Questions about monetary policy have been raised by senior officials in recent days. Expectations are rising that the Central Bank will hike interests rates later this month in a move that could slow the devaluation of the ruble but might tip the Russian economy into recession.

Trying to influence the exchange rate would be pointless, German Gref, head of state-owned banking giant Sberbank, said Tuesday, according to RIA Novosti. "Holding the ruble at one level or another carries with it serious risks for the economy," Gref said.

Last week controversial Kremlin aide Sergei Glazyev called for the Central Bank to fix the ruble's exchange rate, and announce what it would be to the market two or three years in advance.

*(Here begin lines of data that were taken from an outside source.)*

DFT results

formula & symmetry & system & method & result & experimental value \\
\hline
Sb$_{2}$Zn & P-3m1 & - & r2SCAN+D4 & theoretical density 5.68 g/cm^3; energy above the convex hull of competing phases 68 meV per atom; N(E$_{F}$) 0.25 per eV per atom & - \\
Al$_{6}$Ni$_{6}$O$_{18}$PtSr & R-3 & - & HSE06 hybrid DFT & heat of formation -2.21 eV/atom & - \\
PbOs2O6 & P-31m & - & HSE06 hybrid DFT & calculated minimum direct energy gap 2.22 eV; theoretical density 8.97 g/cm^3; energy above the convex hull of competing phases -22 meV per atom & - \\
P$_{3}$Ru$_{2}$Ti & Pmn2$_{1}$ & without spin polarization & r2SCAN+rVV10 & atomic volume 14.2 Å³/atom & - \\
MnNbN & P4/nmm & - & r2SCAN meta-GGA & incompressibility 202 GPa & - \\
Al$_{2}$Mo$_{4}$O$_{9}$ & P-3 & - & derived from the RPA on the spins' coupling (on r2SCAN+U's orbitals) & energy gain of the best antiparallel spin arrangement over parallel alignment in the random phase approximation 680 meV per magnetic atom & - \\
L12 PbPd$_{3}$ & - & - & DFT (PBEsol) & atomic volume 16.4 Å³/atom & volume 16.16 Å³/atom (diffraction) \\
FeSiW & F-43m & - & r2SCAN meta-GGA & magnetic moment per atom 0.00 μ_B/atom & - \\
Sn2O4Se & P21 & - & r2SCAN+rVV10 & theoretical density 6.08 g/cm^3; energy above the convex hull of competing phases 80 meV per atom; energy of cohesion 4.60 eV/atom & - \\
CeCoB4 & Pbam & - & r2SCAN meta-GGA & heat of formation -0.52 eV/atom & - \\
Hg2ZnF6 & Cmce & - & r2SCAN meta-GGA & theoretical density 8.71 g/cm^3; energy of cohesion 2.72 eV/atom & - \\
Ba$_{2}$MgN$_{3}$Sm & Cm & - & PET-OMat, harmonic, on a structure that the potential relaxed and DFT didn't & lowest Γ-point optical phonon frequency from a machine-learned potential (negative if imaginary) 45 1/cm; maximum phonon frequency at Γ from a machine-learned interatomic potential (no NAC) 509 1/cm; phonon ω$_{min}$ over cell-doubling q (ML potential, < 0 if imaginary) -13 1/cm; highest phonon wavenumber calculated with a machine-learning force field 553 1/cm & - \\
S$_{6}$Ti$_{2}$V$_{3}$ & R-3 & - & r2SCAN meta-GGA & incompressibility 93 GPa & - \\
Ag$_{3}$BaP & P6$_{3}$/mmc & - & r2SCAN meta-GGA & theoretical density 6.62 g/cm^3; energy above the convex hull of competing phases 335 meV per atom; energy of cohesion 3.00 eV/atom; N(E$_{F}$) 0.59 per eV per atom & - \\
Se$_{4}$Ti$_{2}$Zn & Fd-3m & double counting: fixed, bands: pbesol, kelvin: 600 & PBEsol+DMFT at 600 K with a fixed double counting & proportion of states on the magnetic ions at the poorer edge of the DMFT band gap, defined as 0 if the gap is absent or set by a broad band 0.00 % & - \\
AsGaGe$_{2}$ & R3m & - & r2SCAN meta-GGA & atomic volume 22.9 Å³/atom & - \\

- Y2CuAl3 (P63/mmc): DFT (r2SCAN) colour CIELAB (L*) 78, colour CIELAB (a*) -2, colour CIELAB (b*) 1, colour CIELAB (C*) 2
- orthorhombic ZrZnGa (Pnma, no. 62): DFT (r2SCAN) colour CIELAB (L*) 75, colour CIELAB (a*) 0.00, colour CIELAB (b*) 2, colour CIELAB (C*) 2
- orthorhombic La2Ni3Ga2 (Cmcm, no. 63): DFT (r2SCAN) colour CIELAB (L*) 79, colour CIELAB (a*) 0.00, colour CIELAB (b*) 2, colour CIELAB (C*) 2
- RuRh4Ga5 (P4/mmm): DFT (r2SCAN) colour CIELAB (L*) 74, colour CIELAB (a*) -1, colour CIELAB (b*) 1, colour CIELAB (C*) 1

The ruble's trading corridor was moved at least once every day last week as pressure on the currency increased amid falling global oil prices. Brent crude shed 3 percent Tuesday, dropping to its lowest level since 2010 at almost $86 a barrel.

The Central Bank, which releases data on the corridor and the level of intervention with a time lag, said Tuesday that it had shifted the corridor by 10 kopeks the previous day.

The Russian Finance Ministry cancelled its first bond auction for almost a month Tuesday, according to a statement on its website citing unfavorable market conditions.

"There is nothing good ahead for the ruble," said analyst Kozlovsky. "While oil is falling and the conflict continues in Ukraine the ruble will continue to decline."